Repair to floating point enumerations?

Wed Oct 15 10:44:03 EDT 2008

On Wed, Oct 15, 2008 at 10:41:25AM +0100, Malcolm Wallace wrote:
> Dear Haskell-Primers (and libraries).
>
> Recently, Phil Wadler has pointed out a weird anomaly in the Haskell'98
> Prelude, regarding numeric enumerations for Floats/Doubles:
>
>     Prelude> [0, 0.3 .. 1.1]
>     [0.0,0.3,0.6,0.899999,1.2]
>
> What is odd is that the last value of the list is much larger than the
> specified termination value.  But this is exactly as specified by the
> Haskell'98 Report.
>
>     http://haskell.org/onlinereport/basic.html#sect6.3.4
>
>     "For Float and Double, the semantics of the enumFrom family is given
>     by the rules for Int above, except that the list terminates when the
>     elements become greater than e3+i/2 for positive increment i, or
>     when they become less than e3+i/2 for negative i.
>
> We have discussed this question (and related ones, such as whether Float
> and Double belong in the Enum class at all) several times before, and I
> do not wish to rehash all of those points again e.g.:
>
>     http://www.cse.unsw.edu.au/~dons/haskell-1990-2000/msg07289.html
>     http://www.haskell.org/pipermail/haskell/2001-October/008218.html
>     http://www.haskell.org/pipermail/haskell/2002-October/010607.html
>
> Phil proposes that, although retaining the instances of Enum for Float
> and Double, we simplify the definitions of the numericEnumFrom family:
>
>   numericEnumFromThenTo   :: (Fractional a, Ord a) => a -> a -> a -> [a]
>   numericEnumFrom         =  iterate (+1)
>   numericEnumFromThen n m =  iterate (+(m-n)) n
>   numericEnumFromTo n m   =  takeWhile (<= m) (numericEnumFrom n)
>   numericEnumFromThenTo n m p = takeWhile (<= p) (numericEnumFromThen n m)
>
> The particular feature of note is that the odd fudge factor of (1/2 *
> the increment) is removed.  The inexact nature of floating point numbers
> would therefore cause a specification like
>
>     [ 0.0, 0.1 .. 0.3 ]
>
> to yield the sequence
>
>     [ 0.0, 0.1, 0.2 ]
>
> that is, to omit the upper bound, because (3 * 0.1) is actually
> represented as 0.30000000000004, strictly greater than 0.3.
>
> Phil argues that this behaviour is more desirable: "the simple fix is
> that the user must add a suitable epsilon to the upper bound.  The key
> word here is *suitable*.  The old definitions included completely
> bizarre and often highly unsuitable choices of epsilon."
>
> This proposal seems to me to improve the consistency of the enumeration
> syntax across both the integral and floating types.  Some users may
> still be surprised, but the surprise will be easier to explain.
>
> I am bringing this question to the attention of all who are interested
> in Haskell Prime, because it seems like a sensible and well-reasoned
> change.  Discussion on whether to adopt this proposal for H' is welcome.
>
> But as maintainer and bug-fixer of the Haskell'98 Report, I have also
> been asked whether we should make this change retrospectively to the
> Haskell'98 language (as a "typo").  Since it involves not merely an
> ordinary library function, but a Prelude function, and moreover a
> function that is used in the desugaring of syntax, it is less clear to
> me whether to alter Haskell'98.
>
> Thoughts?

It sounds like a bad fix to me.  It seems important that the
[0.0,0.1.. x] notation should work correctly in the common cases.  And
the common case really is that the final value is intended as an exact
multiple of the increment.

Why not look for a heuristic that gets the common cases right, rather
than going with an elegant wrong solution?
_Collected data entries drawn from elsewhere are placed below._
Calculated properties

| Crystal | Symmetry | System | Theory | Remark | Result |
|---|---|---|---|---|---|
| Ti2ZrMoTe8 | P2/m, no. 10 | free-standing 2D crystal, layer count 1 | r2SCAN+rVV10 | not the ground state | mean distance to the closest neighbouring atom 2.783 angstrom; thickness between the outermost atoms 3.533 angstrom; cell parameter a 6.587 angstrom; b-axis lattice constant 7.575 angstrom |
| Hf2CSe | P63/mmc | (11-20) surface, 5.1 Å film | r2SCAN | - | mean distance to the closest neighbouring atom 2.339 angstrom; film thickness (nucleus to nucleus) 4.188 angstrom; shortest interatomic distance d_min 2.172 angstrom |
| Cu2CdGeS3Te(0 1 0) | Cm, no. 8 | film 15.8 angstroms in thickness | HSE06 | - | mean distance to the closest neighbouring atom 2.322 angstrom; film thickness (nucleus to nucleus) 15.79 angstrom; shortest interatomic distance d_min 2.142 angstrom |
| Ru3Co2Ni2 | R-3m | (0001) surface, 14.3 Å film | r2SCAN | - | mean distance to the closest neighbouring atom 2.576 angstrom; film thickness (nucleus to nucleus) 12.64 angstrom; shortest interatomic distance d_min 2.557 angstrom |
| LaYCu2O4(11-20) | P-3m1, no. 164 | film 9.2 angstroms in thickness | HSE06 | - | mean distance to the closest neighbouring atom 1.920 angstrom; film thickness (nucleus to nucleus) 7.513 angstrom; shortest interatomic distance d_min 1.795 angstrom |
| LaPbSbO6(11-20) | P312, no. 149 | film 10.9 angstroms in thickness | HSE06 | - | mean distance to the closest neighbouring atom 2.021 angstrom; film thickness (nucleus to nucleus) 10.01 angstrom; shortest interatomic distance d_min 1.887 angstrom |
| Y5RuIr4(1 1 0) | P4/mmm, no. 123 | film 9.6 angstroms in thickness | r2SCAN | - | mean distance to the closest neighbouring atom 2.859 angstrom; film thickness (nucleus to nucleus) 7.422 angstrom; shortest interatomic distance d_min 2.803 angstrom |
| SrPt2CuSi2 | - | (10-10) film, about 11 Å thick (on the ordered crystal's own axes), with Co for the outermost Pt | PBEsol | - | mean distance to the closest neighbouring atom 2.483 angstrom; thickness between the outermost atoms 9.496 angstrom; shortest interatomic distance between a substituted site and the remainder of the film 2.151 angstrom |
| La2RhAl4Ge2(1 0 0) | I4/mmm, no. 139 | film 6.4 angstroms in thickness | r2SCAN | - | mean distance to the closest neighbouring atom 2.681 angstrom; film thickness (nucleus to nucleus) 4.303 angstrom; shortest interatomic distance d_min 2.407 angstrom |
| Ir4Ni5(1 1 0) | I4/mmm, no. 139 | film 11.0 angstroms in thickness | r2SCAN | - | mean distance to the closest neighbouring atom 2.534 angstrom; film thickness (nucleus to nucleus) 9.056 angstrom; shortest interatomic distance d_min 2.510 angstrom |
| HfZrAg2 | - | thin film exposing the (110) face, t ≈ 7 Å, outermost Zr atoms replaced with Nb | PBEsol | - | mean distance to the closest neighbouring atom 2.807 angstrom; thickness between the outermost atoms 4.947 angstrom; shortest interatomic distance between a substituted site and the remainder of the film 2.747 angstrom |
| Pd3CuZn(1 1 0) | Cmcm, no. 63 | film 7.9 angstroms in thickness | r2SCAN | - | mean distance to the closest neighbouring atom 2.539 angstrom; film thickness (nucleus to nucleus) 7.220 angstrom; shortest interatomic distance d_min 2.449 angstrom |
| MgCo4Ge6(0 0 1) | I-42m, no. 121 | film 12.9 angstroms in thickness | r2SCAN | - | mean distance to the closest neighbouring atom 2.350 angstrom; film thickness (nucleus to nucleus) 12.41 angstrom; shortest interatomic distance d_min 2.227 angstrom |
| Pt4Cu5Al | P-1 | (100) surface, 8.4 Å film | r2SCAN | - | mean distance to the closest neighbouring atom 2.506 angstrom; film thickness (nucleus to nucleus) 7.525 angstrom; shortest interatomic distance d_min 2.448 angstrom |
| La2PdGa10 | - | (101) film, about 13 Å thick (on the ordered crystal's own axes), with Al for the outermost Ga | PBEsol | - | mean distance to the closest neighbouring atom 2.628 angstrom; thickness between the outermost atoms 12.45 angstrom; shortest interatomic distance between a substituted site and the remainder of the film 2.443 angstrom |
| Rh3Ga(1 1 1) | Pm-3m, no. 221 | film 6.6 angstroms in thickness | r2SCAN | - | mean distance to the closest neighbouring atom 2.633 angstrom; film thickness (nucleus to nucleus) 4.410 angstrom; shortest interatomic distance d_min 2.617 angstrom |
| Pb4CdS5(1 1 0) | I4, no. 79 | film 12.9 angstroms in thickness | HSE06 | - | mean distance to the closest neighbouring atom 2.652 angstrom; film thickness (nucleus to nucleus) 11.34 angstrom; shortest interatomic distance d_min 2.500 angstrom |
| Zr2GaN(11-20) | R3m, no. 160 | film 6.4 angstroms in thickness | r2SCAN | - | mean distance to the closest neighbouring atom 2.241 angstrom; film thickness (nucleus to nucleus) 4.865 angstrom; shortest interatomic distance d_min 2.075 angstrom |
| TiNb4Ge3 | I4/mcm | (101) surface, 9.0 Å film | r2SCAN | - | mean distance to the closest neighbouring atom 2.628 angstrom; film thickness (nucleus to nucleus) 7.449 angstrom; shortest interatomic distance d_min 2.566 angstrom |
| NaAlSe2(1 0 0) | I4/mcm, no. 140 | film 7.5 angstroms in thickness | HSE06 | - | mean distance to the closest neighbouring atom 2.569 angstrom; film thickness (nucleus to nucleus) 6.548 angstrom; shortest interatomic distance d_min 2.398 angstrom |
| Ni4AgS8(0 0 1) | F-43m, no. 216 | film 14.4 angstroms in thickness | r2SCAN | - | mean distance to the closest neighbouring atom 2.255 angstrom; film thickness (nucleus to nucleus) 12.51 angstrom; shortest interatomic distance d_min 2.207 angstrom |
| FrRbMnF6 | F-43m | (110) surface, 6.3 Å film | HSE06 | - | mean distance to the closest neighbouring atom 2.060 angstrom; film thickness (nucleus to nucleus) 5.171 angstrom; shortest interatomic distance d_min 1.792 angstrom |
| Ir3Co(1 0 0) | I4/mmm, no. 139 | film 3.7 angstroms in thickness | r2SCAN | - | mean distance to the closest neighbouring atom 2.541 angstrom; film thickness (nucleus to nucleus) 1.947 angstrom; shortest interatomic distance d_min 2.534 angstrom |
| Ag8Zn2Ga | - | thin film exposing the (001) face, film thickness ~12 Å, plane indexed on the ordered lattice, Au replacing the outermost Ag atoms | PBEsol | - | mean distance to the closest neighbouring atom 2.688 angstrom; thickness between the outermost atoms 10.99 angstrom; shortest interatomic distance between a substituted site and the remainder of the film 2.581 angstrom |
| YGeBi(0 0 1) | Cmcm, no. 63 | film 10.4 angstroms in thickness | r2SCAN | - | mean distance to the closest neighbouring atom 2.902 angstrom; film thickness (nucleus to nucleus) 9.213 angstrom; shortest interatomic distance d_min 2.459 angstrom |
| Ni3Sn2Sb | Cmcm | (110) surface, 17.7 Å film | r2SCAN | - | mean distance to the closest neighbouring atom 2.542 angstrom; film thickness (nucleus to nucleus) 15.81 angstrom; shortest interatomic distance d_min 2.509 angstrom |
| Ti4Co3Pd(11-20) | R-3m, no. 166 | film 8.5 angstroms in thickness | PBEsol | - | mean distance to the closest neighbouring atom 2.432 angstrom; film thickness (nucleus to nucleus) 6.483 angstrom; shortest interatomic distance d_min 2.293 angstrom |
| MnSnSe4 | C2/m, no. 12 | free-standing 2D crystal, layer count 1 | r2SCAN+rVV10 | - | mean distance to the closest neighbouring atom 2.545 angstrom; thickness between the outermost atoms 3.042 angstrom; cell parameter a 3.696 angstrom; b-axis lattice constant 6.408 angstrom |
| Ti2Nb3Ru5 | - | thin film exposing the (100) face, ≈13-Å-thick layer, film plane {211} in the underlying cubic frame, outermost Ru exchanged for Al | PBEsol | - | mean distance to the closest neighbouring atom 2.569 angstrom; thickness between the outermost atoms 11.92 angstrom; shortest interatomic distance between a substituted site and the remainder of the film 2.667 angstrom |
| Au2Al(0 0 1) | Pnma, no. 62 | film 4.4 angstroms in thickness | r2SCAN | - | mean distance to the closest neighbouring atom 2.733 angstrom; film thickness (nucleus to nucleus) 2.752 angstrom; shortest interatomic distance d_min 2.733 angstrom |
| InSiS3 | C2/m, no. 12 | free-standing 2D crystal, number of layers: 2 | r2SCAN+D3(BJ) | - | mean distance to the closest neighbouring atom 2.215 angstrom; thickness between the outermost atoms 19.10 angstrom; mean interlayer distance 10.48 angstrom |
| PdRuF6(10-10) | R-3, no. 148 | film 7.2 angstroms in thickness | PBEsol | - | mean distance to the closest neighbouring atom 1.899 angstrom; film thickness (nucleus to nucleus) 6.572 angstrom; shortest interatomic distance d_min 1.825 angstrom |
BEEF-vdW run on titanium monotelluride (I41md), neutral interstitial Te (Te_i), 36-atom cell, Te-rich growth conditions finished: formation energy = 5.18 eV
DFT (r2SCAN) run on HfZr2TiO8 (C2/m), neutral Ti-on-Zr antisite, 36-atom cell finished: calculated widest gap near the Fermi level = 2.957 eV, calculated gap between filled and empty levels = 2.957 eV
vdW-DF-cx run on Mg2Zn3S4Se (Cm), neutral S vacancy (V_S) (site 4 of 4), 30-atom supercell, referenced to the pure elements (remark: doubtful: it includes the strain energy of another functional's geometry) finished: formation energy = 4.07 eV
DFT (PBEsol) run on AgSi2As3 (Cc) finished: bulk modulus = 72 GPa
r2SCAN+rVV10 run on (101) Ti2Ni surface (I4/mmm), t_film = 14.2 Å finished: surface energy = 2.68 J/m²
PET-OMat-S (machine-learned potential) run on (100) AgCuAu2Sn2 surface (Immm), t_film = 6.0 Å finished: surface energy = 0.65 J/m²
DFT (LDA) run on Ti3Ru2Cu (P4/mmm) finished: density of states within about 0.4 eV of the Fermi level = 0.687 states/eV per atom
EAM (force field) run on Au5Ag2Al (Pbam) finished: shear modulus (Hill average) = 30.65 GPa, Young's modulus (Hill average) = 85.75 GPa, Poisson's ratio (Hill average) = 0.399, longitudinal speed of sound in a polycrystal = 3.470 km/s, transverse speed of sound in a polycrystal = 1.423 km/s, elastic Debye temperature = 187.1 K
GFN1-xTB (tight binding) run on Ti6VMoC6N2 (Pm) finished: volume = 9.3 Å³ per atom
BEEF-vdW run on Sc2GeTe (P63/mmc), Sb replacing Ge (Sb_Ge), 1-in-8 replacement (remark: doubtful: it includes the strain energy of another functional's geometry) finished: substitution energy = -0.31 eV
HSE06+D3 run on indium monotelluride (R-3m), atomically thin sheet, number of layers: 3 finished: electron effective mass = 0.13 electron masses
HSE12s+SOC run on Ca3Ag2 (P4/mbm) finished: calculated band gap = 0.00 eV
TM run on Ga2BP3 (P3m1), (11-20) surface, 7.3 Å film (remark: doubtful: it includes the strain energy of another functional's geometry) finished: surface energy = 0.69 J/m²
DFT (r2SCAN) run on IrPt3Sb8 (R-3) finished: lattice constant a = 9.162 Å, lattice constant c = 11.28 Å
DFT (r2SCAN) run on (110) TiV4Pt5 surface (P4/mmm), t_film = 5.7 Å finished: largest spin moment on one atom = 2.304 μB
rVV10 run on Mo2VReTe8 (Imm2), neutral Te vacancy (Vac_Te) (site 2 of 4), 24-atom supercell, referenced to the pure elements (remark: doubtful: the cell, or its vacuum, may be too small for this result) finished: formation energy = 1.71 eV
Calculated properties

With r2SCAN, we obtain for Ti3Fe in Immm a volume of 15.1 Å³ per atom.

With HSE06, we obtain for α-BiTaO4 a volume of 13.9 Å³ per atom. As measured, BiTaO4 (Pnna) has a volume of 13.72 Å³/atom (diffraction).

With r2SCAN, we obtain for tetragonal Pd4Au in I4/m a volume of 15.4 Å³ per atom.

Calculations on Gd2Zr2O7 in Fd-3m with HSE06 yield a volume of 13.4 Å³ per atom.

With r2SCAN, we obtain for orthorhombic YWN2 in Pnma a volume of 12.0 Å³ per atom.

Calculations on SrLaGa3 in Cmcm with r2SCAN yield a volume of 26.6 Å³ per atom.

With r2SCAN, we obtain for tetragonal Ti2TaTl in P4/mmm a volume of 18.6 Å³ per atom.

With r2SCAN, we obtain for rhombohedral Zn5Se4S in R3m a volume of 22.1 Å³ per atom.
{"compound": "AuCrS₂", "space_group": "R-3m", "system": "-2% (10-10) biaxial strain", "method": "DFT-HSE06", "net spin moment [Bohr magnetons per atom]": 0.0}
{"compound": "Sr₄Au₄As₃P", "space_group": "Imm2", "system": "-1.5% (001) biaxial strain", "method": "DFT (LDA)", "remark": "doubtful: the gap is so narrow that the bands may be crossed or inverted", "calculated bandgap [eV]": 0.1}
{"compound": "sodium lutetium sulfide (NaLuS₂)", "space_group": "R-3m", "method": "DFT (LDA)", "remark": "doubtful: it includes the strain energy of another functional's geometry", "ΔH_f [eV atom⁻¹]": -1.9}
{"compound": "Ba₆InGaO₁₀", "space_group": "I-42m", "method": "DFT-PBEsol", "DOS within ~0.4 eV of E_F [states/eV per atom]": 1.051}
{"compound": "SnSi₆C₇", "space_group": "R3m", "method": "HISS+SOC", "calculated bandgap [eV]": 2.0}
{"compound": "Ca₂C₃", "space_group": "C2/m", "method": "DFT (LDA)", "remark": "doubtful: it includes the strain energy of another functional's geometry", "ΔH_f [eV atom⁻¹]": -0.2}
{"compound": "Hg₂ZnSeTe₂", "space_group": "I-4m2", "method": "PBEsol+D3", "atomic volume [Å³ per atom]": 29}
{"compound": "Ag₂GeCdCl₆", "space_group": "R3", "method": "MACE-MPA-0 (machine-learned potential)", "atomic volume [Å³ per atom]": 25}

After all, these
enumerations are most often used by people who neither care nor know
how they're implemented, but who most likely would prefer if haskell
worked as well as matlab, python, etc.

One reasonable option would be to actually take into account the
expected roundoff error (which isn't hard to compute for simple sums
like this).

It would also be a good idea to reduce that roundoff error by using
multiplication rather than addition to create the enumeration (which
also allows us to ensure that finite enumerations terminate).
e.g. it's a shame that length [1 .. 1e8 :: Float] fails to terminate.
Admittedly, this is a stupid thing to compute, but it's also stupid to
add many small numbers together in sequence, since it always serves to
increase the roundoff error.  It's true that most people's C code
would be just as naive, but we're writing Haskell, and you're talking
about the Prelude, which should be written intelligently, not using
the simplest code, in such a way that it won't bite programmers.

David